NBC/MSNBC Redux: Bauder Picks Up Where Stelter Left Off

Does the "increasing blurring of the lines" between NBC and MSNBC mean that the opinionated cable sibling is starting to "hold editorial sway" over its straight-news counterpart, threatening to tarnish its reputation?

Today David Bauder writes of the "uneasy coexistence" of NBC with MSNBC, its junior cable sibling living under the same roof at 30 Rock. Bauder points to last week's letter to NBC News prez Steve Capus from White House counsel Ed Gillespie wherein Gillespie totted up the various ways in which NBC had run afoul of the Bush administration — daring to edit an interview, daring to label long-term ethnic conflict in Iraq a civil war, hair-splitting over the definition of "recession" — and zeroes in on the last paragraph:

Mr. Capus, I'm sure you don't want people to conclude that there is really no distinction between the "news" as reported on NBC and the "opinion" as reported on MSNBC, despite the increasing blurring of those lines. I welcome your response to this letter, and hope it is one that reassures your broadcast network's viewers that blatantly partisan talk show hosts like Christopher Matthews and Keith Olbermann at MSNBC don't hold editorial sway over the NBC network news division.

That, says Bauder, is"the soft white underbelly" of NBC's relationship with MSNBC — echoing a concern raised last week by the NYT's Brian Stelter, who wondered "Is MSNBC a Political Liability to NBC?"

The question at the crux of both these articles is the one posed by Gillespie: Does the "increasing blurring of the lines" between NBC and MSNBC mean that the opinionated cable sibling is starting to "hold editorial sway" over its straight-news counterpart, threatening to tarnish the reputation built over decades as a news organization? Both articles point specifically to Keith Olbermann, the most opinionated, outspoken pundit on the network and the one whose ratings have shot up as his broadcast has veered left. One of the keystones of this success has been his tirades against the Bush administration, his "Special Comments" which have also targeted Hillary Clinton in recent months.

Yet Olbermann regularly co-anchors MSNBC'c primary coverage, along with Hardball host Chris Matthews — who, Bauder reminds us, made an on-air apology to Clinton after a sexist comment in January. As anchors, it is Olbermann and Matthews who lead the evening's coverage, bringing in NBC News journalists as MSNBC correspondents, including Tim Russert, Tom Brokaw and Brian Williams. There have been rumblings about whether Olbermann, who dedicated two of his last three Special Comments to criticism of Clinton, should be acting as anchor on one hand and partisan on the other.

Both articles frame the situation as a question — is it a problem for NBC or isn't it? — but even the suggestion of an appearance of a problem is a problem for a news division trying to report the news at any time, let alone during such a highly-charged election season.
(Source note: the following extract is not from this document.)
First-principles data

We ran DFT (r2SCAN) on CoAl₇ (space group No. 225) (constrained to the CoPd₇ lattice) and found that its electronic density of states near the Fermi level (within about 0.2 eV) is 0.509 states/eV per atom and its highest spin moment of any atom is 0.238 μ_B. When Pb₂Cd₂S₃Te (space group No. 160) is calculated with AM05, the mean atomic volume is 31.8 Å3/atom. When Y₃PS₂ (space group No. 164) is calculated with DFT (r2SCAN), the electronic density of states near the Fermi level (within about 0.4 eV) is 0.366 states/eV per atom and the max. Γ phonon freq. (computed cell) is 326.7 cm-1. We ran SevenNet-0 (machine-learned potential) on Zr2CrN (space group R-3m) and found that its mean atomic volume is 16.3 Å3/atom. We ran DFT (r2SCAN) on SrAg₂Cu (space group No. 160) and found that its formation energy from the elements is -0.10 eV per atom. We ran EAM (force field) on TiFe₂Co₂Au (space group No. 44) (+1% equibiaxial strain in (001)) (remark: without LO-TO splitting) and found that its highest Γ-point phonon frequency is 411 cm-1. When Ag₁₀SiGe (space group No. 44) is calculated with DFT-PBEsol, the formation energy from the elements is 0.06 eV per atom. We ran MS1 on SrCaSc₄O₈ (space group No. 216) and found that its electron effective mass is 0.92 m₀. We ran r²SCAN+rVV10 on MgHgIrCu₃ (space group No. 160) and found that its theoretical energy gap is 0.00 eV. We ran optPBE-vdW on BaAg₃Sn (space group No. 42) and found that its electronic density of states near the Fermi level (within about 0.4 eV) is 0.455 states/eV per atom. When Fr₂AgAsCl₆ (space group No. 225) is calculated with DFT (r2SCAN), the electron effective mass is 0.35 m₀. We ran r²SCAN-L on FeSi-type PtAl (shear strain of +1.5% between the [110] and [001] directions) and found that its electronic density of states near the Fermi level (within about 0.2 eV) is 0.220 states/eV per atom, its strain-induced change in total energy is 0.780 meV atom⁻¹ and its stress in shear is 1.117 GPa. We ran PET-OMAD-S (machine-learned potential) on cubic perovskite BaNbO₃ and found that its Voigt–Reuss–Hill shear modulus is 91.13 GPa, its E_VRH is 233.5 GPa, its elastic stiffness constant C11 is 336.8 GPa, its elastic stiffness constant C12 is 98.54 GPa, its elastic stiffness constant C44 is 76.10 GPa and its Poisson's ratio from the Hill-averaged bulk and shear moduli is 0.281. We ran PET-OMAD-S (machine-learned potential) on Sc₂NiPtSb₂ (space group No. 115) and found that its Voigt–Reuss–Hill shear modulus is 59.35 GPa, its E_VRH is 151.0 GPa, its max. Γ phonon freq. (computed cell) is 268.5 cm-1, its mixing energy relative to ScPtSb and ScNiSb in the F4̄3m structure is 10.14 meV atom⁻¹, its Poisson's ratio from the Hill-averaged bulk and shear moduli is 0.273 and its polycrystalline longitudinal sound velocity is 4.798 km s⁻¹. We ran DFT-PBEsol on Sn₃Pb₃S₂Se₄ (space group No. 5) (-0.5% equibiaxial strain in (010)) (remark: without LO-TO splitting) and found that its highest Γ-point phonon frequency is 205 cm-1. When ZrGe (space group No. 194) is calculated with SCAN, the electronic density of states near the Fermi level (within about 0.2 eV) is 0.332 states/eV per atom, the ⟨vF⟩ is 4.990 10⁵ m/s and the relative energy vs. the Fm3̄m polymorph is 185.3 meV atom⁻¹. When Ti₂SnN (space group No. 166) is calculated with RPA@r²SCAN, the formation energy from the elements is -1.05 eV per atom. We ran hybrid DFT (HSE06) on Rh₃Al₅ (space group No. 187) and found that its lowest optical phonon frequency at Γ (imaginary shown as negative) is 53.68 cm-1. When Cs3NaMo2O8 (space group P-3m1) is calculated with hybrid DFT (HSE06), the mean atomic volume is 21.1 Å3/atom. We ran BLYP on YScP₂ (space group No. 123) and found that its mean atomic volume is 21.9 Å3/atom. We ran HSEsol+SOC on TaNbMo₂ (space group No. 225) and found that its ⟨vF⟩ is 8.115 10⁵ m/s. When MgLa₃Y₂ (space group No. 123) (uniaxially strained by +1.5% along [110], zero transverse strain) is calculated with MACE-MPA-0 (machine-learned potential), the lowest optical phonon frequency at Γ (imaginary shown as negative) is 48.92 cm-1. We ran PET-OMat-S (machine-learned potential) on KIrS₂ (space group No. 160) and found that its formation energy from the elements is -0.71 eV per atom. When NbIr (space group P4/mmm) (-0.8% biaxial strain in the (110) plane) is calculated with vdW-DF-cx, the mean atomic volume is 15.7 Å3/atom. Experimentally, unstrained NbIr (P4/mmm) has a volume of 15.67 Å³/atom (diffraction). We ran PET-OMat-S (machine-learned potential) on Cd₃GeN (space group No. 221) and found that its Voigt–Reuss–Hill shear modulus is 4.46 GPa, its E_VRH is 13.09 GPa, its elastic stiffness constant C11 is 78.82 GPa, its elastic stiffness constant C12 is 60.62 GPa, its elastic stiffness constant C44 is 2.65 GPa and its Poisson's ratio from the Hill-averaged bulk and shear moduli is 0.467. We ran DFT-PBEsol on TiPtSi (space group No. 216) (+1% equibiaxial strain in (001)) and found that its mean atomic volume is 16.7 Å3/atom. We ran DFT-PBEsol on NbTaRuC (space group P-6m2) and found that its mean atomic volume is 13.5 Å3/atom. We ran MACE-MPA-0 (machine-learned potential) on CaBi2HfO6 (space group R3) (-1.2% biaxial strain in the (0001) plane) (remark: without LO-TO splitting) and found that its highest Γ-point phonon frequency is 627 cm-1. When Cs₂InCl₅ (space group No. 107) is calculated with DFT (r2SCAN) (remark: doubtful), the direction-averaged hole mass mh (harmonic mean) is 2.880 m₀. When SnSe2 (space group I-42d) (-3% uniaxial strain along [110]) is calculated with hybrid DFT (HSE06), the cell length a is 6.124 Å, the unit-cell parameter c is 10.54 Å, the crystal density is 4.649 g/cm^3, the average nearest-neighbour interatomic distance is 2.541 Å, the smallest first-neighbour distance of selenium is 2.541 Å and the maximum first-shell Se–neighbour separation r_max is 2.541 Å. In experiments on unstrained SnSe2 (trigonal, P-3m1), the density is 6.01 g/cm³. When CuSc₂O (space group No. 160) (+1.5% equibiaxial strain in (0001)) is calculated with DFT (r2SCAN), the theoretical energy gap is 0.00 eV. When CaHfSb₂ (space group No. 160) (constrained to the CaTiSb₂ lattice) is calculated with HSE12, the theoretical energy gap is 0.00 eV.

Bauder quotes former NBC News correspondent and former host of Fox News Watch host Eric Burns: "It's a fine point, but for someone who cares about news it's a very important one...and it's not something that has ever been raised before."

Well, it's being raised now, and how: There's the recent onslaught of attacks from Fox News (whereon Bill O'Reilly has been ripping into GE CEO Jeffrey Immelt) and Karl Rove's recent five-page letter ripping into MSNBC host (and former top exec) Dan Abrams, plus Gillespie's letter, firing a warning shot.

Capus shrugs off the criticism, calling it a "non-issue" and noting that the channel's success "comes with attention and scrutiny." Yes — and it's that scrutiny that has raised this question, even before the broadsides from the right. It remains to be seen whether continued scrutiny will keep the question alive...or get to the point where the question marks are removed.